Blackwells cited firms including Apple Inc.Disney, and Nike Inc. as potential buyers, and also accused Peloton of being “reluctant to work with the Consumer Product Safety Commission.” Now there’s a phrase you never want attached to your brand!

While Peloton has recently hired McKinsey & Co. to evaluate its business and costs, it’s unclear if a potential sale is on the cards or if Blackwells will succeed in ousting Foley. The former Barnes & Noble Inc. e-commerce executive and cycling enthusiast founded the company after posting a video to Kickstarter in 2013. The CEO and other insiders control over 80% of Peloton’s voting power as of Sept. 30,

In the letter from Blackwells, it decried the CEO’s leadership, (or lack thereof) citing failed forecasting and inconsistent strategy as well as governance problems such as a lack of financial controls. It also said Foley misled investors by saying that the company didn’t need more capital, weeks before a $1 billion stock offering.

In a totally non-negotiable comment, Aintabi writes “We believe that no Board exercising reasonable judgment could leave Mr. Foley in charge of Peloton,” and goes on to say “The company has gotten too big, too complex and too damaged for Mr. Foley to lead it. And he should have enough self-awareness and enough self-interest, to resign as a director.” Hard to know how that works; you have to be self aware enough to know you’re not sufficiently self aware it would seem.

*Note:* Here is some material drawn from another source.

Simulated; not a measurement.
{"formula": "RhSi", "space_group": "P2_1/c", "property": "a structure, formation energy and energy above competing phases from up to four learned potentials", "method": {"name": "a look by learned potentials, starting from the crystal as relaxed in r²SCAN", "program": "UPET 0.3.1; MACE 0.3.16; ASE 3.30", "run_in": "the learned potential PET-MAD", "as_run": ["Learned potentials relaxed the crystal again, with its symmetry kept, so the structure and all values here come from their relaxations and not from DFT's. They give no moments and no gap. This is PET-MAD's structure."], "in_general": "Up to four learned potentials, and not DFT, relax the crystal, its elements and its likeliest competing phases: PET-MAD 1.6 and PET-OMATPES, which learned r²SCAN, and PET-OMat and MACE-MPA-0, which learned PBE. The first that suits it gives the values. None has dispersion or tells magnetic orders apart. For nine in ten dense, nonmagnetic crystals, volume was within 1% of r²SCAN's, and energy above competing phases within 25 meV per atom. ASE relaxes each structure, and our own scripts compare their energies. A gas is taken as a solid, with a fixed correction to r²SCAN's gas in the potentials that learned that functional."}, "notes": ["potential | learned from | space group | volume (Å³ per atom) | formation energy (eV per atom) | height above the lowest mixture (meV per atom) | height above the formula's lowest other listed structure (meV per atom)", "Fixed settings of the potentials' relaxations of a crystal and its competing phases, unless a run says otherwise: BFGS moves the atoms and the cell together, in steps of up to 0.15 Å, until the forces are under 0.003 eV/Å or ten energies in a row lie within 0.04 meV per atom. It stops after 300 steps, or fewer in a cell of over 20 atoms, and has then settled only if its energy moved by under 2 meV per atom in the last fifth of those steps."], "values": {"volume_in_a_learned_potential_at_its_own_relaxed_structure_in_Å³_per_atom": 13.26, "formation_energy_in_a_learned_potential_at_its_own_relaxed_structures_in_eV_per_atom": -0.821, "energy_above_competing_phases_in_a_learned_potential_at_its_own_relaxed_structures_in_meV_per_atom": 21}, "structure": {"cell": {"a": 4.563, "b": 4.567, "c": 5.584, "beta": 114.92}, "sites": [["Rh", "4e", 0.2, 0.1432, 0.3802], ["Si", "4e", 0.2851, 0.646, 0.5555]], "relaxed_in": "r²SCAN", "starting_structure": "a measured one from the Crystallography Open Database"}, "notes_on_the_results": {"notes": ["Learned potentials relaxed the crystal again, with its symmetry kept, so the structure and all values here come from their relaxations and not from DFT's. They give no moments and no gap. This is PET-MAD's structure.", "Relaxed RhSi: space group P2_1/c, 8 atoms in the primitive cell, 13.26 Å³ per atom, 8.20 g/cm³", "{\"group\": \"P2_1/c\", \"cell\": {\"a\": 4.559, \"b\": 4.585, \"c\": 5.608, \"beta\": 115.24}, \"sites\": [[\"Rh\", \"4e\", 0.2002, 0.1419, 0.3788], [\"Si\", \"4e\", 0.2836, 0.6458, 0.5536]]}", "Neighbours: Rh has 7 Si (6 at 2.41 to 2.58 and 1 at 3.05 Å) and 6 Rh at 2.80 to 3.00 Å. Si has 7 Rh (6 at 2.41 to 2.58 and 1 at 3.05 Å) and 4 Si (1 at 2.66, 1 at 2.74 and 2 at 2.96 Å).", "PET-MAD | r²SCAN | P2_1/c | 13.26 | −0.821 | −28 | 21", "PET-OMATPES | r²SCAN | P2_1/c | 13.30 | −0.798 | −30 | 27", "PET-OMat | PBE | P2_1/c | 13.47 | −0.799 | −44 | 9", "MACE-MPA-0 | PBE | P2_1/c | 13.42 | −0.809 | −41 | 25", "Each potential's energies are on its own scale. It relaxed the elements too, and the listed phases that were likeliest to compete: 3 compounds of other formulas and 2 other structures of this formula. In PET-MAD the energy above these competing phases is 21 meV per atom, which is the height above the lowest other listed structure.", "In each potential, the lowest mixture is 64% Rh₄Si₅ (from the Materials Project, space group P2_1/m) and 36% Rh₃Si₂ (from the Materials Project, space group P-3m1), by atoms. In each potential, the formula's lowest other listed structure is RhSi (from the Materials Project, space group Pnma).", "Relaxing the crystal took 12 steps in PET-MAD, 17 steps in PET-OMATPES (from PET-MAD's result), 12 steps in PET-OMat and 11 steps in MACE-MPA-0."]}, "run_times": {"this_calculation": ["The learned potentials MACE-MPA-0, PET-MAD, PET-OMat and PET-OMATPES, relaxation in each, 10 runs: from 22 s (1 atom) to 42 s (18 atoms) on 4 vCPUs (AMD EPYC), summing to 5.0 min."]}}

Peloton, which has slashed its annual forecast by about $1 billion, last week posted lower-than-expected revenue of $1.14 billion for the December quarter. Foley said in a statement the company is taking steps to improve its profitability outlook and optimize costs, pledging to provide more information on its cost-cutting plan when Peloton gives its formal earnings report on Feb. 8.  Err, that’s today then is it?

The company’s public image also took a hit in December, when HBO Max’s “Sex and the City” reboot killed off a Peloton-riding character.

“The ride for Mr. Foley is over,” said Aintabi. “This board must now independently chart a new path for Peloton.”